- Eighty percent of employers expect to increase or maintain their foreign national hiring numbers in 2019, despite low unemployment and government restrictions on H-1B visas, according to Envoy's 2019 Immigration Trends Report. Moreover, 95% of survey respondents said they view sourcing immigrant workers as "extremely," "very" or "somewhat" important to their talent acquisition efforts.
- But the process isn't without its challenges. Nearly half of employers said the visa application process has become more difficult, and even more agreed that requests for evidence (RFEs) have increased in the past five years.
- "The deficit of highly skilled workers is expected to exceed 6.5 million people by 2030, so employers are focused on approaches for streamlining and accelerating the immigration process to acquire foreign talent," Envoy said in releasing its report.
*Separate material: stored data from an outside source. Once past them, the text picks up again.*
Calculated properties

As measured, Ge2Bi2Te5 (trigonal, P-3m1) has a density of 7.244 g/cm³ (calculated from lattice parameters). Within PBEsol, Ge₂Bi₂Te₅ (Cm) is found to have a density of 7.112 g cm⁻³, a mean distance to the closest neighbouring atom of 2.870 Å, a lattice parameter along the a axis of 13.53 Å, a cell parameter along the b axis of 6.088 Å, a lattice constant c of 9.547 Å and a conventional unit cell angle β of 134.5 deg.

Within r2SCAN, neutral H at an interstitial site in Y₂Sc₂InN₅ (C2/m) (30-atom cell, chemical potentials of the pure elements) is found to have a formation energy E_f of 1.00 eV.

A neutral vacancy on the Ti sublattice in beta-TiCl₃ (24-atom host supercell) was studied in r2SCAN+rVV10 (remark: doubtful: the average over energy may be far from the value at the Fermi level itself, and can even change the other way), where its near-Fermi-level density of states (DOS, window half-width ≈ 0.4 eV) equals 0.066 states/eV per atom.

B2 CsBr was studied in PBE, where its mean atomic volume equals 42.4 Å³ per atom.

Within PBE, RuCoSi₂ (P2₁) is found to have a near-Fermi-level density of states (DOS, window half-width ≈ 0.2 eV) of 0.546 states/eV per atom, a spin polarisation near the Fermi level of -13.63 % and a largest single-site spin moment (m_max) of 0.569 μB.

Within PBE, an Ag-for-Hg substitution in Cd₂HgZnSe₄ (P1) (1/4 substitution) is found to have a ΔE_sub of 0.80 eV.

The (100) facet of Pb₄SnSe₅ (I4/mmm) (4.3 Å slab) was studied in PBE, where its electron affinity (EA) equals 3.15 eV.

A 2D slab of TaTe₂ (R3̄m) (1L) was studied in PBE+D3(BJ), where its cleavage energy equals 0.62 J m⁻².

Employers say they're grappling with a shortage of skilled workers — a problem that often has them turning to foreign nationals. But the H-1B process through which so many are hired has shifted in recent months. The recent switch to a lottery system along with the increase in visa denials and RFEs has complicated the process for some. The government also will soon require that employers pre-register for the process.
But according to Envoy, employers generally remain undeterred, committed to staffing up despite the complexities and disappointments of the H-1B visa process. That tracks with the national trend: Hiring intentions among U.S. employers were at a 12-year high going into 2019, according to a ManpowerGroup Employment Outlook Survey.
Some employee visa holders, however, are fed up and say the uncertainties outweigh the benefits of working in the United States.